One can do an automorphic version of this argument - the conductor would be $q^3$, so the constant of the functional equation of the standard $L$-function would make it a rational function of degree $-1$, contradicting the fact that it must be polynomial.

However, one can also check this by hand from the definition of an automorphic form. I did this in the language I am most comfortable with (vector bundles), rather than adelically. I worked out once how to think concretely about automorphic forms over function fields. I don't know if this makes sense to anyone else, but I put it below the line.

Before giving this argument, let me note that, with four points, there's many more examples than elliptic curves. There's $q+1 -O(1)$ and this was counted in the paper of Deligne and Flicker. This uses automorphic methods (trace formula). The associated Langlands parameters are almost totally opaque, except for the information we can glean about them from Langlands and the few special cases that arise from elliptic curves. Note that, for most sets of four points, there's no elliptic curves at all - only four special sets of four points do the trick.


We want to check that any nontrivial function on the set of isomorphism classes of rank two vector bundles on $\mathbb P^1$ with a chosen line-sub-bundle over $D$ has some nonzero constant term map.

The constant term map will be associated to the data of two line bundles $L_1$ and $L_2$ and a divisor $D'$ between $0$ and $D$, and will equal the sum over your function over all elements of $\operatorname{Ext}^1 (L_1, L_2)$ plus a choice of a sub-line-bundle of the induced extension $0 \to L_2 \to V \to L_1$ over $D'$ that doesn't intersect $L_2$ (and then take the sub-line bundle $L_2$ over $D-D'$). The group parameterizing pairs of such choices is $\operatorname{Ext}^1 (L_1, L_2(-D'))= H^1 ( \mathbb P^1, L_2 (-D) \otimes L_1^{-1} )$. If $\deg L_2 - \deg L_1 - \deg D' > -2$, this ext group vanishes, and so the sum is over a single vector bundle with extra data, and so if the constant term map vanishes, the function vanishes on all vector bundles arising this way.

# # # # #

» What needs to be done
List every surname of a mathematician that appears in the page text.

» Dataset content

# # # # #

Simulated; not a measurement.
{"formula": "YAgSn2S4", "space_group": "P2/m", "property": "phonon spectrum", "method": {"name": "harmonic phonons by finite displacements in r²SCAN", "program": "Our DFT code for the forces and phonopy 4.13 for the interpolation, with our own scripts for the force constants and sums", "known_error": "In our tests of r²SCAN, 11 of 136 crystals with a measured structure had an imaginary mode, and in 7 crystals whose lowest mode was at 20i to 73i cm⁻¹, VASP's lay within 9 cm⁻¹ of it."}, "notes": ["The force constants are from frozen waves at 8 distinct wavevectors, on a superlattice that is at least 8 Å across.", "The LO–TO splitting is from Born charges and ε∞ found by perturbation theory in our DFT code with r²SCAN.", "The zone's boundary is listed only where a wave doubles the cell.", "The dispersion's lines are in the reciprocal axes of the conventional cell, and run from Γ up to the wave that doubles the primitive cell. A point with * is interpolated, which is least sure for the lowest branches, and can make a real mode imaginary. At ζ = 0 the longitudinal modes have their shift for that direction. On a superlattice under 10 Å across, a low mode with * can be off by half or more, as one was in our test of HfVGe.", "A negative frequency is an imaginary one.", "Wavevectors q are in the reciprocal axes of the conventional cell.", "The values leave out spin–orbit coupling.", "The remaining notes are on the crystal's structure and ground state.", "r²SCAN puts Cu's and Ag's filled d levels too high, so such a compound's gap is typically 0.6 to 1.1 eV too narrow, and can close."], "caution": "Some of these results are doubtful; see the notes after them.", "structure": {"cell": {"a": 6.853, "b": 4.02, "c": 7.111, "beta": 109.16}, "sites": [["Ag", "1a", 0, 0, 0], ["Y", "1e", 0.5, 0.5, 0], ["Sn", "1f", 0, 0.5, 0.5], ["Sn", "1g", 0.5, 0, 0.5], ["S", "2m", 0.2632, 0, 0.7649], ["S", "2n", 0.2519, 0.5, 0.2365]], "relaxed_in": "r²SCAN", "starting_structure": "a calculated one from the Alexandria database"}, "values": {"has_imaginary_modes": true, "most_imaginary_frequency_cm-1": -58, "most_imaginary_at": "q = (1/2, 1/2, 0)", "highest_frequency_cm-1": 286, "optical_frequencies_at_gamma_cm-1": [-51, 28, 28, 43, 47, 60, 80, 84, 102, 120, 147, 156, 164, 165, 174, 176, 199, 210, 214, 216, 281], "frequencies_at_zone_boundary_cm-1": {"q = (1/2, 1/2, 0)": [-58, 8, 33, 34, 42, 54, 54, 57, 78, 90, 118, 124, 125, 150, 158, 161, 182, 185, 190, 205, 213, 232, 235, 245], "q = (1/2, 1/2, 1/2)": [-43, -18, 25, 37, 48, 49, 66, 69, 88, 95, 126, 131, 139, 140, 150, 167, 172, 174, 180, 191, 203, 211, 217, 277], "q = (0, 0, 1/2)": [-41, -24, 31, 37, 38, 42, 47, 62, 66, 80, 94, 107, 125, 131, 164, 169, 181, 181, 196, 200, 206, 223, 280, 281], "q = (0, 1/2, 1/2)": [-36, -20, 34, 35, 39, 57, 74, 77, 82, 99, 105, 106, 138, 149, 151, 161, 186, 189, 189, 201, 206, 228, 241, 241], "q = (0, 1/2, 0)": [-34, 26, 32, 35, 48, 51, 79, 88, 89, 111, 111, 125, 140, 144, 152, 154, 154, 172, 180, 187, 210, 215, 232, 265], "q = (1/2, 0, 0)": [9, 9, 30, 41, 45, 50, 50, 78, 79, 88, 95, 100, 105, 147, 168, 170, 180, 181, 200, 200, 206, 210, 270, 274], "q = (1/2, 0, 1/2)": [15, 20, 25, 39, 40, 49, 52, 53, 70, 84, 94, 102, 112, 123, 140, 153, 167, 173, 184, 200, 214, 220, 259, 276]}, "dispersion_cm-1": {"(ζ, 0, 0)": {"ζ = 0": [-33, 0, 0, 0, 28, 30, 46, 47, 60, 81, 102, 117, 126, 153, 156, 165, 168, 174, 192, 210, 214, 216, 262, 281], "ζ = 1/8*": [-28, 13, 15, 25, 31, 36, 48, 48, 58, 83, 97, 117, 124, 152, 158, 164, 172, 174, 191, 209, 213, 215, 263, 280], "ζ = 1/4*": [-16, 21, 30, 37, 38, 48, 53, 55, 58, 86, 88, 110, 122, 149, 164, 167, 176, 180, 187, 207, 211, 214, 265, 279], "ζ = 3/8*": [2, 23, 32, 40, 44, 44, 51, 67, 81, 86, 87, 99, 117, 146, 167, 172, 179, 180, 191, 204, 208, 212, 268, 276], "ζ = 1/2": [9, 9, 30, 41, 45, 50, 50, 78, 79, 88, 95, 100, 105, 147, 168, 170, 180, 181, 200, 200, 206, 210, 270, 274]}, "(0, ζ, 0)": {"ζ = 0": [-51, 0, 0, 0, 28, 33, 43, 54, 77, 80, 84, 120, 131, 147, 156, 164, 165, 176, 199, 210, 214, 216, 267, 281], "ζ = 1/8*": [-49, 19, 22, 35, 35, 46, 55, 63, 82, 85, 90, 123, 140, 149, 150, 164, 166, 173, 194, 207, 208, 211, 264, 274], "ζ = 1/4*": [-45, 27, 34, 38, 43, 54, 77, 82, 86, 87, 126, 129, 139, 148, 153, 162, 166, 171, 188, 193, 196, 206, 247, 270], "ζ = 3/8*": [-36, 19, 32, 37, 47, 59, 79, 86, 86, 106, 120, 131, 144, 145, 156, 156, 157, 172, 182, 184, 203, 208, 235, 267], "ζ = 1/2": [-34, 26, 32, 35, 48, 51, 79, 88, 89, 111, 111, 125, 140, 144, 152, 154, 154, 172, 180, 187, 210, 215, 232, 265]}, "(0, 0, ζ)": {"ζ = 0": [-48, 0, 0, 0, 28, 39, 47, 50, 60, 81, 86, 102, 135, 156, 164, 165, 174, 175, 191, 210, 214, 216, 272, 281], "ζ = 1/8*": [-43, 15, 17, 27, 32, 41, 49, 52, 58, 82, 85, 94, 136, 150, 158, 171, 175, 177, 188, 211, 213, 216, 273, 281], "ζ = 1/4*": [-36, 22, 33, 38, 41, 47, 49, 56, 64, 77, 80, 86, 129, 148, 163, 171, 176, 178, 185, 211, 212, 218, 275, 282], "ζ = 3/8*": [-37, 18, 30, 39, 40, 42, 49, 61, 64, 78, 90, 94, 125, 141, 166, 167, 180, 181, 187, 207, 208, 222, 278, 282], "ζ = 1/2": [-41, -24, 31, 37, 38, 42, 47, 62, 66, 80, 94, 107, 125, 131, 164, 169, 181, 181, 196, 200, 206, 223, 280, 281]}}, "density_of_states": {"bin_width_cm-1": 20, "percent_of_modes": [0, 10, 11, 8, 9, 6, 7, 8, 10, 8, 9, 3, 1, 4, 0], "percent_imaginary": 4.2}, "mean_frequency_cm-1": null, "zero_point_energy_meV_per_atom": null, "vibrational_entropy_J_per_K_mol_atoms": null, "isochoric_heat_capacity_J_per_K_mol_atoms": null}, "ground_state": {"method": "r²SCAN", "program": "our DFT code", "energy_above_hull_meV_per_atom": 119, "magnetic_order": "none"}, "notes_on_the_results": {"notes": ["There are imaginary modes at 6 of the 8 wavevectors that were calculated. The lowest calculated mode is 58i cm⁻¹ at q = (1/2, 1/2, 0). It has 62% of its kinetic energy on S and 38% on Sn. S moves furthest. So the crystal would distort at 0 K, unless zero-point motion prevents it. Heat can make such a structure stable, which harmonic phonons can't show.", "The optical frequencies at Γ are without the shift of the longitudinal modes, which takes none above the highest.", "The sums over the modes don't count as values, since they need every mode to be real. With every imaginary mode, which is 4.2% of all, taken as a real one of the same size, the sums over the zone give a mean frequency of 126 cm⁻¹, a zero-point energy of 23.5 meV per atom, and at 298 K an entropy of 42.8 and a heat capacity of 24.0 J/(K·mol of atoms)."]}, "run_times": {"this_property": ["Our DFT code, r²SCAN single point (8 atoms, 288 k-points): 27 s on 4 vCPUs (Intel Xeon).", "Our DFT code, r²SCAN single point, 77 runs: from 7 s (8 atoms, 288 k-points) to 40 s (16 atoms, 144 k-points) on 16 vCPUs, summing to 22 min.", "Our DFT code, r²SCAN DFPT permittivity and Born charges with their ground state (8 atoms, 120 k-points, 576-point k-mesh for the density and further k-points of its own for the field's response): 66 s on 16 vCPUs (AMD EPYC).", "phonopy, phonon spectrum and thermal properties from given force constants (8 atoms): 2 s on 4 vCPUs (AMD EPYC).", "phonopy, phonon density of states from given force constants (8 atoms): 2 s on 4 vCPUs (AMD EPYC).", "phonopy, phonon dispersion from given force constants (8 atoms): 2 s on 4 vCPUs (AMD EPYC).", "Together these used 6.2 vCPU-hours."]}}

# # # # #

» Answer below
Deligne, Flicker, Langlands